ETA Prime recently demonstrated that potential by installing SteamOS 3.8.14 on a mini PC powered by AMD’s Ryzen AI Max+ 395 processor. The chip combines 16 Zen 5 CPU cores, 32 threads, and an integrated Radeon 8060S GPU with 40 RDNA 3.5 compute units, making it substantially more powerful than the semi-custom AMD processor inside Valve’s Steam Machine, which reportedly uses a 6-core Zen 4 CPU and an RDNA 3 GPU with 28 compute units.
To maximise graphics performance, ETA Prime allocated 96GB of the system’s shared memory as VRAM, leaving 31GB available for system memory. The performance gains were evident across multiple titles tested using native rendering with no upscaling. In Shadow of the Tomb Raider, the Ryzen-powered system averaged 138 FPS at 1080p versus 118 FPS on the Steam Machine. At 1440p, it achieved 103 FPS compared to 86 FPS, while at 4K it reached 62 FPS, outperforming Valve’s hardware by 41 percent.
The trend continued in Cyberpunk 2077, where the mini PC averaged 84 FPS at 1080p, 52 FPS at 1440p, and 27 FPS at 4K, compared with 74 FPS, 45 FPS, and 18 FPS on the Steam Machine, respectively. Similar improvements were recorded in Horizon Zero Dawn Remastered, with the AMD system delivering 72 FPS at 1080p, 56 FPS at 1440p, and 32 FPS at 4K, maintaining a consistent lead over Valve’s hardware.
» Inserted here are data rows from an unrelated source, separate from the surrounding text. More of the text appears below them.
Simulation summary

Compound	Space group	System	Method	Remark	Result
Cu2B2Te3S	C2	-	PET-OMat-S (machine-learned potential)	-	bulk modulus 77 GPa
KVBr4Cl2	I-4m2, No. 119	-	PBEsol	doubtful	mean electronic relative permittivity 8.412; long-wavelength refractive index (mean over directions) 2.900
TiMo	Cmmm	-	r²SCAN	-	bulk modulus 184 GPa
InYTe2	R3m	on the lattice of InBiTe2	LAK	-	computed band gap 0.51 eV
MgHfAs2 (magnesium hafnium arsenide)	C2/m, No. 12	-	LDA	-	volume 19.7 Å³/atom
RbMgAsBr5Cl	P1	-	PBEsol	-	shear modulus (Hill average) 6.20 GPa; Young's modulus (Hill average) 16.28 GPa; highest zone-centre vibration of the computed cell 285.5 cm⁻¹; energy of mixing from RbMgAsCl6 and RbMgAsBr6 in the P312 structure -0.247 meV/atom; Poisson's ratio (Hill average) 0.314; longitudinal speed of sound in a polycrystal 2.587 km/s
MoFe2ScN (molybdenum iron scandium nitride)	P4/mmm, No. 123	-	r²SCAN	not the ground state	net moment 0.85 μB/atom
Ca2WS5 (calcium tungsten sulfide)	C2, No. 5	-	r²SCAN	-	volume 26.5 Å³/atom
intermetallic MgInZr8Ag2	I4/mmm, No. 139	-	PBEsol	doubtful: it relaxed to a cell whose proportions differ from the given one's by over 8%	density of states within about 0.4 eV of the Fermi level 0.919 states/eV per atom; shear modulus (Hill average) 27.65 GPa; Young's modulus (Hill average) 75.15 GPa; elastic constant C11 104.0 GPa; elastic constant C12 74.10 GPa; elastic constant C13 85.71 GPa
ZrRu2N3 (zirconium ruthenium nitride)	P4/mmm, No. 123	-	WC	-	net moment 0.09 μB/atom
BAl3Sb4	R3m, No. 160	under 1 GPa	LDA	-	density of states within about 0.2 eV of the Fermi level 0.034 states/eV per atom
intermetallic Mg4ZnAl	I422, No. 97	-	PBEsol	-	bulk modulus 48 GPa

However, those performance gains come at a steep price
The configuration used in the demonstration costs roughly $3,999, compared to the Steam Machine’s starting price of $1,049. Spending nearly $3,000 more for frame-rate improvements of 15 to 50 percent will be difficult to justify for most buyers.
There is a more practical alternative. Systems such as the GMKtec EVO-X2 AI Mini PC, which also uses the Ryzen AI Max+ 395, are available for around $1,999. While that model includes 64GB of LPDDR5X memory, preventing users from allocating the same 96GB of VRAM used in ETA Prime’s test, the limitation is unlikely to have a major impact on gaming. Even the most powerful consumer graphics cards today rarely require more than 32GB of VRAM.
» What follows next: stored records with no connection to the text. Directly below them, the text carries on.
Calculated properties

With LDA, we obtain for a neutral V_Se center (site 3 of 5) in ordered GaTe0.375Se0.625 (Cm) (32-atom supercell, referenced to the pure elements) (remark: doubtful: it includes the strain energy of another functional's geometry) a defect formation energy of 3.1 eV.

With LDA, we obtain for a (101) slab of AuTa (approximately 12 Å thick, {111} in cubic notation, with niobium replacing the outermost tantalum) a density of states within about 0.2 eV of the Fermi level of 0.796 states/eV per atom.

Calculations on Ag substituting for Rh (next to 8 Pt and 4 Rh) in Rh3Pt4Pd (C2/m) (1 in 12) with r2SCAN+D3(BJ) yield a substitution energy of 0.3 eV.

Calculations on a (100) slab of Al2SrTe4 (ca. 12 Å thick, in the ordered crystal's own setting, outermost Te sites occupied by Se) with WC yield an ionization energy of 5.3 eV.

Calculations on Pb substituting for Si (next to 4 Mn and 1 Si) in MnFeSi4 (P4/mmm) (1 in 36) with r2SCAN yield a density of states within about 0.4 eV of the Fermi level of 0.307 states/eV per atom, a spin polarisation near the Fermi level of -4.63 % and a largest spin moment on one atom of 1.272 μB.

With HISS, we obtain for the NaO (010) surface (Immm) (19.4 Å thick layer) an ionization energy of 5.4 eV.

Calculations on the Ge2Si (101) surface (I41/amd) (7.7 Å film with H-terminated surfaces) with HSE06@PBE yield a calculated smallest direct gap of 2.022 eV.

Calculations on the (110) surface of CoNiCu (P4mm) (3.5 Å film) with r2SCAN yield a calculated band gap of 0.0 eV.

With AM05, we obtain for Nb3AlC (Cmcm) a density of states within about 0.4 eV of the Fermi level of 0.470 states/eV per atom.

Calculations on In3Sc4Se8Tl (R-3m) with GW (G0W0@r2SCAN) yield a calculated band gap of 0.7 eV.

The benchmark ultimately highlights the broader significance of SteamOS 3.8. Valve is no longer asking gamers to buy a Steam Machine—they simply need compatible hardware. As SteamOS matures and hardware support expands, particularly for Nvidia GPUs, gamers may have far more choice in building their own console-like gaming PCs without being tied to a single manufacturer.